Rating: 5.0
# MD15 writeup
_Difficulty estimate: medium_
--hxp, 2019
Written by @oranav on behalf of @pastenctf.
If you just want the solution, [skip to attempt #4](#attempt-4-reverse-every-byte-in-the-binary).
## Overview
We were presented with an abstract for a paper:
![MD15 paper](https://2019.ctf.link/assets/files/md15-8ea9df9e3f601d35.png)
Obviously, we should implement the mentioned attack, huh?
We were also presented with a binary though. Let me save you the hassle of reverse engineering:
1. It's taking an input through `argv[1]`.
2. Make sure its format is `hxp{XXXXXXXXXXXXXXXX}`, where the `X`s are 16 printable characters (`0x20 <= X < 0x7F`).
3. Take the `X`s (a total of 16 bytes), and let's call them `buf`:
1. Make sure `MD5(buf ^ "hhhhhhhhhhhhhhhh") = O_h` where `O_h` is given.
2. Make sure `MD5(buf ^ "xxxxxxxxxxxxxxxx") = O_x` where `O_x` is given.
3. Make sure `MD5(buf ^ "pppppppppppppppp") = O_p` where `O_p` is given.
4. Print ":)" if it all checks out, otherwise ":(".
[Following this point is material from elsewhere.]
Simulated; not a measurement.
{"formula": "CuAgAl2", "space_group": "P4/mmm", "property": "Bader charges", "method": {"name": "r²SCAN, with Bader's analysis of the density", "program": "our DFT code", "known_error": "In our tests on over 100 crystals, our DFT code's and VASP's mean charges of an element differed by 0.01 e in the median, and by about 0.3 e at most, in perchlorates, where our DFT code's match a calculation with all the electrons."}, "notes": ["A Bader charge is not an oxidation state: in a salt it's usually smaller, and in an alloy it also counts how the atoms share the space.", "Our own script averages the atoms' charges, and gives any maximum of the density on a bond between two like atoms of a non-metal or metalloid to those atoms.", "Electrons between the atoms, as in an electride, count as an atom's unless the density has a maximum there."], "values": {"mean_charges_e": {"Cu": -1.3, "Ag": -0.6, "Al": 0.95}, "mean_basin_volumes_Å3": {"Cu": 17.4, "Ag": 19.3, "Al": 11.2}}, "structure": {"cell": {"a": 2.81, "c": 7.5}, "sites": [["Cu", "1a", 0, 0, 0], ["Ag", "1b", 0, 0, 0.5], ["Al", "2h", 0.5, 0.5, 0.2204]], "relaxed_in": "r²SCAN", "starting_structure": "a calculated one from the Alexandria database"}, "ground_state": {"method": "r²SCAN", "program": "our DFT code", "energy_above_hull_meV_per_atom": 101, "magnetic_order": "none"}, "run_times": {"this_property": ["Our DFT code, r²SCAN single point with Bader charges (4 atoms, 3,468 k-points): 31 s on 4 vCPUs (Intel Xeon)."]}}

So we should find such `buf` that satisfies (3). Should be easy given the paper, right? Only if this was the intended solution, it should have been in the "zahjebischte" category. To clarify: there is no known practical preimage attack on MD5, and if somebody found one during a CTF, it would be very stupid to waste it ;)
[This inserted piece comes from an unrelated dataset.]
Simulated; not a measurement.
{"formula": "Li2ZrSe3", "space_group": "C2/m", "property": "effective masses", "method": {"name": "r²SCAN without spin–orbit coupling or phonons, as the bare bands' conductivity masses, averaged over each edge's carriers at 300 K", "program": "The DFT code and BoltzTraP2 26.3.1", "known_error": "In our tests against HSE06 with spin–orbit coupling, r²SCAN's mean masses were 8% off for the electrons of 12 semiconductors and 13% off for the holes of nine, which were mostly too light."}, "notes": ["A carrier's mass is the harmonic mean over directions.", "The distance to the next band is the least at one k-point, among the states within 0.1 eV of the edge.", "Coordinates of k are in the reciprocal axes of the conventional cell.", "The remaining notes are on the crystal's structure and ground state.", "The gap in r²SCAN is typically 20 to 30% too narrow, by our tests."], "structure": {"cell": {"a": 6.715, "b": 11.627, "c": 6.762, "beta": 109.43}, "sites": [["Li", "2a", 0, 0, 0], ["Li", "2d", 0, 0.5, 0.5], ["Li", "4g", 0, 0.3318, 0], ["Zr", "4h", 0, 0.1668, 0.5], ["Se", "4i", 0.2365, 0, 0.7455], ["Se", "8j", 0.247, 0.1721, 0.2578]], "relaxed_in": "r²SCAN", "starting_structure": "a calculated one from the Alexandria database"}, "values": {"electron_mass_mₑ": 0.6, "electron_masses_by_direction_mₑ": {"along b": 0.43, "at 6° from [101]": 0.49, "at 6° from [10−1]": 1.5}, "electron_density_of_states_mass_mₑ": 0.68, "effective_density_of_conduction_states_at_300_K_per_cm3": 1.4e+19, "conduction_bottom_at": "zone-boundary point k = (0, 1, 0)", "distance_to_the_next_conduction_band_eV": 0.39, "hole_mass_mₑ": 0.71, "hole_masses_by_direction_mₑ": {"along b": 0.58, "along a": 0.59, "normal to the ab plane": 1.2}, "hole_density_of_states_mass_mₑ": 1.6, "effective_density_of_valence_states_at_300_K_per_cm3": 4.9e+19, "valence_top_at": "Γ", "distance_to_the_next_valence_band_eV": 0.0}, "ground_state": {"method": "r²SCAN", "program": "dft", "energy_above_hull_meV_per_atom": 0, "magnetic_order": "none"}, "run_times": {"this_property": ["r²SCAN single point with band energies (12 atoms, 32 k-points, bands at 68 k-points): 25 s on 4 vCPUs (Intel Xeon).", "r²SCAN single point with band energies, 4 runs (12 atoms, 32 k-points): from 11 s to 22 s (both of those: bands at 320 k-points) on 16 vCPUs, summing to 71 s.", "BoltzTraP2, band interpolation and Boltzmann transport (12 atoms, 6 bands, 580 irreducible k-points): 10 s on 4 vCPUs (AMD EPYC).", "Together these used 21 vCPU-minutes."]}}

## What we've been through
### Attempt #1: find a bug in the MD5 library
The code appears to be using [an SSE implementation found in a library called simd_md5](https://github.com/krisprice/simd_md5/blob/master/simd_md5/md5_sse.c), which is not very popular (1 watch, 8 stars, 5 forks). So obviously our first attempt was to find a bug in the library.
It appears that the library supports digesting 4 buffers in parallel (hence SSE), however the code passes the identical input to all the 4 buffers. There's a bug with the last 2 outputs, but the code is taking the first one, which seems to be behaving correctly.
To make sure, we tested some test vectors and made sure the output is correct with this library. I even compiled a program which tested 1 billion random inputs against OpenSSL's implementation, and they all checked out. We also debugged the binary itself and made sure the outputs from the MD5 function are as expected.
Even if we did find such a bug, it's highly unlikely that it'll let us mount a preimage attack. We figured that it might be that the author deliberately chose the buffer to be the very one that fails the implementation; however it's very unlikely that it'll be printable (xor 'h', 'x' and 'p'). Even so, we did not find such a bug. So we ditched this train of thought.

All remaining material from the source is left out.